Parser issues around MathML in HTML tag transforms
keller-tophat opened this issue · comments
Summary
Minifying <math>
elements inside an HTML document can result in unexpected attribute and whitespace transforms. It seems like it's trying to parse them as XML applying incorrect whitespace and attribute quoting expectations.
Version
# minify --version
minify v2.12.9-12-g76935f3
Example
echo 'foo <math display=inline>hello</math> world' | minify --type html
Expected:
foo <math display=inline>hello</math> world
Actual:
foo <math display="nlin">hello</math>world
Thanks for raising the issue. It is my understanding that <math>
and <svg>
are XML that can be embedded in HTML, including the tag itself. Thus, using attributes without proper quoting would be an error. But perhaps the tag itself is still HTML and the content is XML? Or is it all HTML? The specification is a bit vague here, or at least the W3C validator doesn't seem to make a difference.

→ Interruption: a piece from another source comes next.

Calculations on neutral interstitial Sr in monoclinic BiLuSr2O6 (C2/m) (30-atom cell, from the pure elements) with vdW-DF-cx (remark: doubtful: it includes the strain energy of another functional's geometry) yield a formation energy of 0.40 eV. Calculations on the (11-20) surface of V4SnC2Se (P-6m2) (7.7 Å film) with rev-vdW-DF2 yield a work function Φ of 4.46 eV. Calculations on a neutral vacancy on the Sc sublattice in monoclinic In3Sc2Y2N7 (C2/m) (42-atom cell) with DFT (r2SCAN) yield a mean outward relaxation of the nearest neighbours around the defect of 0.177 angstrom and a maximum change in position of a host atom of 0.186 angstrom. Calculations on a Ga substitutional on W in hexagonal ordered W0.5Mo0.5Se2 (P-6m2) (1 in 4) with HISS yield a calculated energy gap between occupied and unoccupied states of 0.286 eV and a largest local spin magnetic moment μ_spin of 0.585 μ_B.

Maybe the XML minifier should leave invalid attribute values as-is, which would fix this issue.
I've pushed out a change in the XML minifier.
I think there's still an issue around whitespace after a closing math tag. For example, the HTML
a <math display="inline">b</math> c
is minified to
a <math display=inline>b</math>c
losing the whitespace afterwards.
Adding omitSpace = false
to the MathToken
case in html.go
fixes this for me and passes all the tests, but I'm not sure if this is the correct approach. It also doesn't account for <math display="block">
, in which case I think removing the whitespace is fine.
You're right, should be fixed now.